ASSIGNMENT - According to the "Overlord" review, what structure must be destroyed so that air support can be provided for the D-Day assault on Normandy?

EXCERPT PROVIDED -
----------------------------------------

The men mentioned reconnect and eventually cross paths with Chloe, the token splash of estrogen in an otherwise testosterone-exclusive thriller. “Overlord” both quiets down and slows down considerably during these interludes of additional exposition and introductions. What with the way the Nazis interrupted the initial briefing, we only had bare minimum background on the main mission to destroy a tower so air support can be provided for tomorrow’s D-Day assault on Normandy.
For negligible reasons that only make sense to a script with no better way to separate its players, the main men get scattered while holing up in Chloe’s house. SS Officer Wafner then stops by for an obligatory scene of sniffing around while two of the soldiers hide in an attic. Will Boyce and Ford be discovered?
Not exactly. As if being a Nazi wasn’t enough, Wafner is preoccupied with adding more evil to his sleazy sneer by sexually assaulting Chloe. “Overlord” is nothing if not thorough in hitting all of the expected beats for creating copycat characters and scene setups, whether the narrative needs them or not.
Sent to retrieve Tibbet and Chase, Boyce bounds through a series of various vignettes that ends with inadvertently infiltrating an underground lab. There, the movie’s Dr. Mengele secretly conducts sadistic experiments to create an army of invincible soldiers. Instead of Steve Rogers however, his serum is only successful in mutating victims into rageaholic grotesqueries.
Boyce and the boys thought they had it bad when it was just four of them against a tower full of Nazis. Now they have to contend with a powerful platoon of undead human hulks too.
“Overlord” certainly looks slick. Camerawork and editing are crisp. Buckets of blood drench the copious carnage of severed limbs, butchered faces, and blown-up torsos. Performers add a third dimension to 2D characterizations using plenty of personality and more than a pinch of authentic acting that would draw out drama even if “Overlord” were a serious Scorsese or Spielberg epic. Jovan Adepo is especially engaging as Boyce, and a welcome refresh to the vanilla white guy, also known as the Sam Worthington stereotype, who usually fills his role.
Given its pattern of connecting consecutive dots and sluicing its presentation pattern through comic book-y style, “Overlord” might be more captivating as an active video game playthrough rather than a passive movie-watching experience. “Overlord’s” scenes essentially double as “levels” complete with boss battles at each endpoint.

----------------------------------------

DATASET EXTRACT -

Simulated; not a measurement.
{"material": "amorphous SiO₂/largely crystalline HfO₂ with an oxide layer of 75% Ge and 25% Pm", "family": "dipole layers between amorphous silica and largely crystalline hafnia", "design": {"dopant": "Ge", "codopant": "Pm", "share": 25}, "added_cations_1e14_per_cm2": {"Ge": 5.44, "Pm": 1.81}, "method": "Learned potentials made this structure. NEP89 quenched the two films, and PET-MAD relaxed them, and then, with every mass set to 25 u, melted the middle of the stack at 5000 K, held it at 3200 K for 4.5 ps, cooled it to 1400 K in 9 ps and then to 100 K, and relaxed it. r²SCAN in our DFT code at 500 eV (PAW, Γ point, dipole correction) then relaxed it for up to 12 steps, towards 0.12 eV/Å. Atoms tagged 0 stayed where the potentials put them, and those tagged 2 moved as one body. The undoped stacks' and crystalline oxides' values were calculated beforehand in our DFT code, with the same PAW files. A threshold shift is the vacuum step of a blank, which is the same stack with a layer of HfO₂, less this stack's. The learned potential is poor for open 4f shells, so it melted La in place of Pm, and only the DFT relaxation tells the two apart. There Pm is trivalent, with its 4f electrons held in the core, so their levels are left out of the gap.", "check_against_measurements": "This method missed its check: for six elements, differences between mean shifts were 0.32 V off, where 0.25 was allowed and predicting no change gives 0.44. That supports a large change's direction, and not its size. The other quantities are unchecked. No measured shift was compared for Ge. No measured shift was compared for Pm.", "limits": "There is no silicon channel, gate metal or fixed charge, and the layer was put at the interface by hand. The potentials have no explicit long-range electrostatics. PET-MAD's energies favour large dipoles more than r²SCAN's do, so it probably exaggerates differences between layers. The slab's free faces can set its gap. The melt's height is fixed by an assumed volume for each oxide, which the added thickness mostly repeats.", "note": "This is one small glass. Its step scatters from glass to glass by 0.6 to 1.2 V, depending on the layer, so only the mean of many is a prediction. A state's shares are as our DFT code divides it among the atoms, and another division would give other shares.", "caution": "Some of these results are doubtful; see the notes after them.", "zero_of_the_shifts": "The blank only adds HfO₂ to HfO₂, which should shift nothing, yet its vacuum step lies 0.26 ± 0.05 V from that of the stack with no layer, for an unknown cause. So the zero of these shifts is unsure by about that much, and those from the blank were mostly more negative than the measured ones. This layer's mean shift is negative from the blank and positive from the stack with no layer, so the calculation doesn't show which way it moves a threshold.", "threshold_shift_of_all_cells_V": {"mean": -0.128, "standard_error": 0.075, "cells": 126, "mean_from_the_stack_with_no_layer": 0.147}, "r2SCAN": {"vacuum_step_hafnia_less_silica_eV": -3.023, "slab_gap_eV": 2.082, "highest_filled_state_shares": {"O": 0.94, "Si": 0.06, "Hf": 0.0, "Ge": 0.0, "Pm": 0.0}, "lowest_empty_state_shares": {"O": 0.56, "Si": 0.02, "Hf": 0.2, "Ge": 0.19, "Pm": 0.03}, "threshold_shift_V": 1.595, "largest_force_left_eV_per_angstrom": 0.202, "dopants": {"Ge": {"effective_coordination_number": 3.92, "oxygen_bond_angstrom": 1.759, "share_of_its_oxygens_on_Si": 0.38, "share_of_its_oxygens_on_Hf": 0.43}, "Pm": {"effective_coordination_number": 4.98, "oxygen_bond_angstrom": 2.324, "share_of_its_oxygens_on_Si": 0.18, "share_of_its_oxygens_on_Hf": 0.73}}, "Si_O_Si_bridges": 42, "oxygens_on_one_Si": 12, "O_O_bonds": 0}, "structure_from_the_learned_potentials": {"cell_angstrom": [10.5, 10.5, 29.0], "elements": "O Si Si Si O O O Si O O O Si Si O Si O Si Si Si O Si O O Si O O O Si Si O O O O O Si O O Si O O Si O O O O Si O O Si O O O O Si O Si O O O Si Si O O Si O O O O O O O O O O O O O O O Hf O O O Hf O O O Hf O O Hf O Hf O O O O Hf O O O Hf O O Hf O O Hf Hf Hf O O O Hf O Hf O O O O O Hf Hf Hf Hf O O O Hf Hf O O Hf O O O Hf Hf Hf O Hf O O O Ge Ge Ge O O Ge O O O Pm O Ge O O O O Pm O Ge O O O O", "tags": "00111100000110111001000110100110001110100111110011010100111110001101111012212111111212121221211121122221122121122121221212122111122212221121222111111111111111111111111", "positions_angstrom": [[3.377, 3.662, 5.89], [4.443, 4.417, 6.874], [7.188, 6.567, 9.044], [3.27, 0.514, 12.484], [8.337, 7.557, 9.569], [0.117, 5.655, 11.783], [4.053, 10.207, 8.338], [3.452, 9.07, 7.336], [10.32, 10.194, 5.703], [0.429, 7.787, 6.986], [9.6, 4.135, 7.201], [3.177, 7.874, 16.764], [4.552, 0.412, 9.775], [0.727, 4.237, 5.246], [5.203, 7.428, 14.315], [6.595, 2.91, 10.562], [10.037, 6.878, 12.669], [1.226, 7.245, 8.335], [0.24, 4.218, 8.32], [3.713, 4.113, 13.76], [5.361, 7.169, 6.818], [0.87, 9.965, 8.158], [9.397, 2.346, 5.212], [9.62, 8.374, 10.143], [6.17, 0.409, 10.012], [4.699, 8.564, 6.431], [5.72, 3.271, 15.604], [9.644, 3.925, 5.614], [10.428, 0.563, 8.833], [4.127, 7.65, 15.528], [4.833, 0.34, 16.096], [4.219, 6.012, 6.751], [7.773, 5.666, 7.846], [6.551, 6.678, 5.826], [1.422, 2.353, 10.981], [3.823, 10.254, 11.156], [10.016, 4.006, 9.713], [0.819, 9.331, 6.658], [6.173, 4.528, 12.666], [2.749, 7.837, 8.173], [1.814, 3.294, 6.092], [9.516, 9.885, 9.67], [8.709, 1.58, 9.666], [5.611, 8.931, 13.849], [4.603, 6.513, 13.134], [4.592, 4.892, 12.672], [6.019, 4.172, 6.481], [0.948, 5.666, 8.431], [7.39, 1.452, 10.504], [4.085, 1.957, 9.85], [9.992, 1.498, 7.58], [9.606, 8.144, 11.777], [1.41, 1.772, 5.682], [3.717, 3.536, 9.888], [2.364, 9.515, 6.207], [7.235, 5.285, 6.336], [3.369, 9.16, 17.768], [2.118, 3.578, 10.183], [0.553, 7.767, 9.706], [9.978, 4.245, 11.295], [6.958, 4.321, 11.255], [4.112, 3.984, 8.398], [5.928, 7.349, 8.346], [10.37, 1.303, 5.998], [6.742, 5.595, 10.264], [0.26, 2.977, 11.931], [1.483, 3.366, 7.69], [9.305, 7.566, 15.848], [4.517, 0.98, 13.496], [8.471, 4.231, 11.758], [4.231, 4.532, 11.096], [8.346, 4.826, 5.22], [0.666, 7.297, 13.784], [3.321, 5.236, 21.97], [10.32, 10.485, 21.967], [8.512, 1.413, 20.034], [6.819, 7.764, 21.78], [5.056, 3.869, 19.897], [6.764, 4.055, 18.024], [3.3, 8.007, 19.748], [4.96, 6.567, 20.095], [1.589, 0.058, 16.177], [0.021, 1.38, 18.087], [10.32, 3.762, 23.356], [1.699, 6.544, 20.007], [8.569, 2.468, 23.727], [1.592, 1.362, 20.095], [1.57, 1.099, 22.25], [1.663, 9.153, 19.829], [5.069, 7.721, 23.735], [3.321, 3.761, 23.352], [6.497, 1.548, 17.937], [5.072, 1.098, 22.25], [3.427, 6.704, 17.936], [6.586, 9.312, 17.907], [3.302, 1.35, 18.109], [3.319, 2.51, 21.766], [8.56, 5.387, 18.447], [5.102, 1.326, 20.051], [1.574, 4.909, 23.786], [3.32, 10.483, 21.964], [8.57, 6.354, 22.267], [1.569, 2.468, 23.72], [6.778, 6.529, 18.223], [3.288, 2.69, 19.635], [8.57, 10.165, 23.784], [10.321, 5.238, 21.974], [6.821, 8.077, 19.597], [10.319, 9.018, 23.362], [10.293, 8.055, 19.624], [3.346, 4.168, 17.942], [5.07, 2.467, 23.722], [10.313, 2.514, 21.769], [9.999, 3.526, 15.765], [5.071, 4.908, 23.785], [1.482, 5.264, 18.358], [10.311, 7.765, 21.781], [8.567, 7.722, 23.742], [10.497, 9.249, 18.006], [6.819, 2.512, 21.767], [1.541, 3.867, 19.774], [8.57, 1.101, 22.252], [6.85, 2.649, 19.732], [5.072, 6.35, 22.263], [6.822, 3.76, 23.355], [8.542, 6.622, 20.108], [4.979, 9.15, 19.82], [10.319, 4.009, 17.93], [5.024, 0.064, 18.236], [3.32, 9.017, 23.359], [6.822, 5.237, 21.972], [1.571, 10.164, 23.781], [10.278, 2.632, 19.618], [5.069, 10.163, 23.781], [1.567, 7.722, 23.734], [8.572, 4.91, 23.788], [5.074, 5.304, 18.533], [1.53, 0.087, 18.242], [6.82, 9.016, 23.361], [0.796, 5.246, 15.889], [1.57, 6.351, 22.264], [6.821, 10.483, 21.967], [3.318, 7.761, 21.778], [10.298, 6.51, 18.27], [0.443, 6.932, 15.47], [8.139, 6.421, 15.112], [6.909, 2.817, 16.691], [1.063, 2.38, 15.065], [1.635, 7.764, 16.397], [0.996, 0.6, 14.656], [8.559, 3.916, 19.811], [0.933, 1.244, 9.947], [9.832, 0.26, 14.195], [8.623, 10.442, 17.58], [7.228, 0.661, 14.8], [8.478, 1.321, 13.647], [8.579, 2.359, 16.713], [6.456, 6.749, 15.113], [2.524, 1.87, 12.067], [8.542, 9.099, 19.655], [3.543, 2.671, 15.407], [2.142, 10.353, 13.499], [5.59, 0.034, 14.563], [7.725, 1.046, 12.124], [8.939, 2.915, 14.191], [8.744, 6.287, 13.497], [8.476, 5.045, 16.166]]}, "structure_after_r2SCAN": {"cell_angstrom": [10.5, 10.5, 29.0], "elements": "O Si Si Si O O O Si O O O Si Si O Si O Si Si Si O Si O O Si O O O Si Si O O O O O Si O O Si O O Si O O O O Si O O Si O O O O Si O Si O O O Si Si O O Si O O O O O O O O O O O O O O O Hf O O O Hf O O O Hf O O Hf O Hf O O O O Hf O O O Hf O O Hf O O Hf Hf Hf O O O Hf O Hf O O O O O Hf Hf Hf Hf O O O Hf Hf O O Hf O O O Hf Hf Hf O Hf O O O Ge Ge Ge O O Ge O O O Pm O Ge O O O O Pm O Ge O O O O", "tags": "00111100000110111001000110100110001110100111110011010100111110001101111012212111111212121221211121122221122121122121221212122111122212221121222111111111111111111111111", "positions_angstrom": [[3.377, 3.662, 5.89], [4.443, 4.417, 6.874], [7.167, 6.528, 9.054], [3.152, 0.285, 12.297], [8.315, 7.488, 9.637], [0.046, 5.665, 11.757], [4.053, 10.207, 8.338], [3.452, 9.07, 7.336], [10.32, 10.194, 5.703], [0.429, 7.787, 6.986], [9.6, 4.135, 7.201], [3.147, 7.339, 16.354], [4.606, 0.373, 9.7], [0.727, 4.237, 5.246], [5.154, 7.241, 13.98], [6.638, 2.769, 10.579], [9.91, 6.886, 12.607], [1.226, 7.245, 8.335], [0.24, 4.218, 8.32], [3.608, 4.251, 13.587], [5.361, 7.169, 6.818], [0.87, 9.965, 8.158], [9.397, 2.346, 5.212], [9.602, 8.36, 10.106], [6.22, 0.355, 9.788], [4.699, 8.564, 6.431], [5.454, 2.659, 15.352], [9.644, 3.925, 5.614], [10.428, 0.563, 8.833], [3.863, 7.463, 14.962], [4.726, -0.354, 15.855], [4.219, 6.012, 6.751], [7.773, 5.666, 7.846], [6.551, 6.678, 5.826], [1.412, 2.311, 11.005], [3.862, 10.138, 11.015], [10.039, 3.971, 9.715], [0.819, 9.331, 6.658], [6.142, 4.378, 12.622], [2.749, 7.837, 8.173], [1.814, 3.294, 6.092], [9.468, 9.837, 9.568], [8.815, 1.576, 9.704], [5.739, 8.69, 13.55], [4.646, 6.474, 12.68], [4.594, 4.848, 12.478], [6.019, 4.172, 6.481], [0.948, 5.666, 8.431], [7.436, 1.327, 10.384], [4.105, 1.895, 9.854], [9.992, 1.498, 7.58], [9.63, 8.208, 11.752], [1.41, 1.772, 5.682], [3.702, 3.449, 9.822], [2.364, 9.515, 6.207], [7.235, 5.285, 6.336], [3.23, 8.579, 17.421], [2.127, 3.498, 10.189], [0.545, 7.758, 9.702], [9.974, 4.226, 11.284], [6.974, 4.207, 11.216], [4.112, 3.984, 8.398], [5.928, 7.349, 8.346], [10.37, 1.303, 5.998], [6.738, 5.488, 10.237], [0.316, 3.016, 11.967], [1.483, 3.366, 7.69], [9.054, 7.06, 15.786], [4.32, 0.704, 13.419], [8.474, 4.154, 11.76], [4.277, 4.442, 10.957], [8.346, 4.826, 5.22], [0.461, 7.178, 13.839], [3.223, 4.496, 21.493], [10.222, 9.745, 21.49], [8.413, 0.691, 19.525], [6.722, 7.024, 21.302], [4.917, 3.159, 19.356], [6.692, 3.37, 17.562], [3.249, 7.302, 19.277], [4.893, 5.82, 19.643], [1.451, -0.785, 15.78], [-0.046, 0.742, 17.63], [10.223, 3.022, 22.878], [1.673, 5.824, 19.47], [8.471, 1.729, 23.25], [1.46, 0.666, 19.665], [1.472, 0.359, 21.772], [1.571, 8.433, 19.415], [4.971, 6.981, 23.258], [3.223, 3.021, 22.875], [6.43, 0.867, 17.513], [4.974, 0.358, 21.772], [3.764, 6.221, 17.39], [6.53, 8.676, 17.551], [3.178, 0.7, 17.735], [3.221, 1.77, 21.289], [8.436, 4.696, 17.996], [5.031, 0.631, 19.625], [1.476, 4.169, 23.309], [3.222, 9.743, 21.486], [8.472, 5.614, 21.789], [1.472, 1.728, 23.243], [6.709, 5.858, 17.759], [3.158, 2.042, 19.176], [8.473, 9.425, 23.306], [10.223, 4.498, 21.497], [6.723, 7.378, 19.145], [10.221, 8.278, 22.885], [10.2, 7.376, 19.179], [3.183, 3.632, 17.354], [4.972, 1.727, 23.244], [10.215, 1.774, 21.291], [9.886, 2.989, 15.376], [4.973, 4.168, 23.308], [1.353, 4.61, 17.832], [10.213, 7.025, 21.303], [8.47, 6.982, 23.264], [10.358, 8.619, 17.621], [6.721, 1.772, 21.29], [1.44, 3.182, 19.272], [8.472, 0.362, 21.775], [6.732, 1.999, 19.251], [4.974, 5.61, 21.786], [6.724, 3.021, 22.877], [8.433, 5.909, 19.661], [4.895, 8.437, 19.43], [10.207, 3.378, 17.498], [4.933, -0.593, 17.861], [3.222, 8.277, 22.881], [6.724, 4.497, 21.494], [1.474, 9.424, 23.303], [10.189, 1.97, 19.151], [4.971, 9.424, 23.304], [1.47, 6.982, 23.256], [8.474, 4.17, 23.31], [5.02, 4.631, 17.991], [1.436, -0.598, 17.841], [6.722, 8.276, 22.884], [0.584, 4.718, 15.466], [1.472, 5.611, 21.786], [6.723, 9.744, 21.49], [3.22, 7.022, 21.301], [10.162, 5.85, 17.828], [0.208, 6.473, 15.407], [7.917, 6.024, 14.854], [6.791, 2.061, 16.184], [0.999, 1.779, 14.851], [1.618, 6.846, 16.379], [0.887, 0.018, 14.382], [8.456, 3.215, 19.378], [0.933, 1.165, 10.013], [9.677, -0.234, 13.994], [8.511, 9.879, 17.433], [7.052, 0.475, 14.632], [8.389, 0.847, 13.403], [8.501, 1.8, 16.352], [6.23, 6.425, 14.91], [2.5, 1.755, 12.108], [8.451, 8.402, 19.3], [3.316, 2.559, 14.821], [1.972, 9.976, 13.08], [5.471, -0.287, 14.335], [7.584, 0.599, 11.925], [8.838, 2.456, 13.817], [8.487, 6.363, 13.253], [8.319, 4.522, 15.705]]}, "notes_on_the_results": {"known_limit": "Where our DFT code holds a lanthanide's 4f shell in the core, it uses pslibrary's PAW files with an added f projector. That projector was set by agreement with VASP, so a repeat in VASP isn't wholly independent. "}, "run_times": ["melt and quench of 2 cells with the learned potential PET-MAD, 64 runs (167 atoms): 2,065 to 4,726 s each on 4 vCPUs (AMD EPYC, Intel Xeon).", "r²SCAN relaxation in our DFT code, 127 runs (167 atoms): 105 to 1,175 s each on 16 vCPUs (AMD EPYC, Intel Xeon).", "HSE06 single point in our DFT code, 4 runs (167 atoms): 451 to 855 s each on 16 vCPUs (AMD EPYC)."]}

----------------------------------------

RESPONSE TO THIS EXERCISE - A tower.